The Plush Davenport

The Plush Davenport

Restaurant and hotel, ca. 1925
When you were young, did you sit on a sofa in your family’s living room, or did you call it a davenport, or a couch? Maybe the sofa was in a den, or a family room, or a conversation pit, where people sort of sprawled and talked? Surely you didn’t have a davenport in the parlor; not even my grandmother had a parlor! But she had a room to sprawl and talk, and it had a (horrible! stiff! scratchy! bumpy!) leather-covered, horse-hair stuffed sofa. It was not a davenport. Davenports were comfortable.
My own childhood house had what we called a davenport, or more often “the daveno.” The daveno could be unfolded into a double bed when the cousins visited. It was upholstered, and soft, and comfortable. (The Urban Dictionary, www.urbandictionary.com, notes that the term daveno was “widely used in the 50’s and 60’s, particularly in the Pacific Northwest.” This matches my own experience.) 
The Davenport lobby, ca. 1915
In the Pacific Northwest, the most elegant and comfortable Davenport was the Davenport Hotel in Spokane, Washington. I recently returned from the Pacific Northwest History Conference in Spokane, which was held at the Davenport, a hostelry that opened in 1914, closed in 1985, and was re-opened in 2002. It is a magnificent example of how renovating and revivifying a historic building can make a major contribution to the revival of an entire community, for the Davenport is once again a focal point of downtown Spokane’s social and commercial life. And it came mighty, mighty close to utter demolition.
 
The Davenport restaurant, ca. 1910
Louis Davenport (ca. 1869-1951) began operating a restaurant in Spokane in 1889, and it soon grew into a place of exotic decor and cosmopolitan dining pleasures. Davenport’s restaurant  building in the early 1900s was an eclectic structure, sort of California Moorish Venetian, if you can envision such an amalgam. In 1914, Davenport added the management of a large hotel to his enterprises, which then comprised a city block; the architect of the hotel was Spokane’s noted Kirtland Cutter (he had also designed the restaurant; he was an exceedingly versatile designer).
 
Menu, Christmas 1909
I recently acquired a menu from Davenport’s Restaurant, a special menu for Christmas of 1909: 101 years ago. The cover is a hand water color wash of poinsettia flowers, while the printed interior details the musical selections by Mr. Al. Thurston’s orchestra, as well as the menu. Dinner begins, of course, with oysters: Toke Points raw on the half shell, in an oyster cocktail, or roasted (from Willapa Bay’s north shore, probably raised from East Coast transplant seed), and the small, native Olympias, to be had raw, stewed, pan roasted, or fried (wild, from Puget Sound).

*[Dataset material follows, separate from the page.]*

too slowly to stay", "reacts too slowly to stay"], "optB88-vdW": ["reacts too slowly to stay", "reacts too slowly to stay", "reacts too slowly to stay"], "HSE06-D3(BJ)": ["reacts too slowly to stay", "reacts too slowly to stay", "reacts too slowly to stay"], "ωB97M-V": ["reacts too slowly to stay", "reacts too slowly to stay", "reacts too slowly to stay"]}}, "log10_of_the_precursor's_uptake_on_TiN(100)_over_that_on_SiO₂": {"without the inhibitor": {"r²SCAN+rVV10": ["1.6 to 4.2", "2.3 to 7.1", "2.8 to 9.0"], "rev-vdW-DF2": ["2.7 to 6.0", "3.2 to 8.5", "3.3 to 10.0"], "optB88-vdW": ["0.0 to 1.1", "0.6 to 4.5", "1.3 to 6.9"], "spread": [4.9, 4.0, 3.1]}, "with a full layer wherever the inhibitor stays": {"r²SCAN+rVV10": ["-65.9 to -63.2", "-53.2 to -48.4", "-44.6 to -38.3"], "rev-vdW-DF2": ["-69.1 to -65.7", "-55.8 to -50.5", "-46.7 to -40.1"], "optB88-vdW": ["-66.5 to -65.4", "-54.1 to -50.2", "-45.4 to -39.9"], "spread": [3.2, 2.6, 2.1]}, "with one molecule missing from each such layer": {"r²SCAN+rVV10": ["-45.1 to -42.4", "-36.4 to -31.6", "-30.4 to -24.2"], "rev-vdW-DF2": ["-48.6 to -45.3", "-39.2 to -33.9", "-32.9 to -26.2"], "optB88-vdW": ["-46.2 to -45.1", "-37.7 to -33.8", "-31.7 to -26.1"], "spread": [3.5, 2.8, 2.5]}}, "at_250_C": {"the inhibitor": "By r²SCAN+rVV10, on TiN(100) the inhibitor stays, and on SiO₂ it reacts too slowly to stay. On TiN(100) the inhibitor stays only if the H that it loses is carried off.", "without the inhibitor": "By r²SCAN+rVV10, on TiN(100) the precursor is taken up by reacting (Ru(C₆H₆)(chd) → Ru(chd)* + C₆H₆*, and then C₆H₆ leaves to the gas), at about 10^4 s⁻¹. On TiN(100) part of that reaction's way has no calculated top, so the rate may be too high. On SiO₂ the precursor is taken up by reacting (O–H* + Ru(C₆H₆)(chd) → O–Ru(C₆H₆)(chd·H)*), at about 10^-3 s⁻¹, or at about 10^2 s⁻¹ if that product, which can fall back, is used up at once. On SiO₂ that reaction may have an easier way than the one that is given, so the rate may be too low. Its calculated uptake is at least tenfold faster on TiN(100) by r²SCAN+rVV10 and rev-vdW-DF2, but left undecided between the two by optB88-vdW.", "with a full layer wherever the inhibitor stays": "By r²SCAN+rVV10, on TiN(100) the precursor is taken up by reacting ([C₄H₉S]* + Ru(C₆H₆)(chd) → [C₄H₉S]Ru(C₆H₆)* + chd, where the inhibitor's group is in square brackets), at under 10^-10 s⁻¹. On SiO₂ the precursor is taken up by reacting (O–H* + Ru(C₆H₆)(chd) → O–Ru(C₆H₆)(chd·H)*), at about 10^-3 s⁻¹, or at about 10^2 s⁻¹ if that product, which can fall back, is used up at once. On SiO₂ that reaction may have an easier way than the one that is given, so the rate may be too low. Its calculated uptake is at least tenfold faster on SiO₂ by all 3 methods.", "with one molecule missing from each such layer": "By r²SCAN+rVV10, on TiN(100) the precursor is taken up by reacting ([C₄H₉S]* + Ru(C₆H₆)(chd) → [C₄H₉S]Ru(C₆H₆)* + chd, where the inhibitor's group is in square brackets), at under 10^-10 s⁻¹. On TiN(100) the top is no saddle, so the rate is rough. On TiN(100) part of that reaction's way has no calculated top, so the rate may be too high. On SiO₂ the precursor is taken up by reacting (O–H* + Ru(C₆H₆)(chd) → O–Ru(C₆H₆)(chd·H)*), at about 10^-3 s⁻¹, or at about 10^2 s⁻¹ if that product, which can fall back, is used up at once. On SiO₂ that reaction may have an easier way than the one that is given, so the rate may be too low. Its calculated uptake is at least tenfold faster on SiO₂ by all 3 methods."}}, "run_times": {"about": "Measured hours of all the calculations that this pair draws on, most of which other records share. A card is a GPU.", "programs": ["dft", "dft", "PET-MAD-S 1.6.0", "simple-dftd3 1.7"], "r²SCAN+rVV10": {"core_hours": 2472.73, "card_hours": 1.14}, "rev-vdW-DF2": {"core_hours": 221.0}, "optB88-vdW": {"core_hours": 242.46}, "HSE06-D3(BJ)": {"core_hours": 0.35, "card_hours": 0.18}, "ωB97M-V": {"core_hours": 1.04, "card_hours": 0.36}, "searches, and other runs": {"core_hours": 1121.47, "card_hours": 0.34}}}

Aside from oysters, whose relatively local origin is duly noted, many of the delicacies on this menu are pointedly brought in from points far, far away. Game is prominent, but it is all noted as imported: from whence, we know not. However, under “Roast,” we can see that the opossum is from Florida! Aren’t railroads wonderful! Winter  holidays are perhaps not the best time to evaluate the extent and nature of local foodstuffs on a Spokane menu; those tomatoes, sweet sugar corn, and French peas were probably not available in any form other than canned, even to the redoubtable Louis Davenport. Christmas is a special time.

The 63rd annual Pacific Northwest History Conference was titled “Game Changers & History Makers: Women in Pacific Northwest History,” inspired by the 2010 centennial of woman suffrage in Washington state. It was a celebratory event, and the Davenport was a distinctive place to hold it.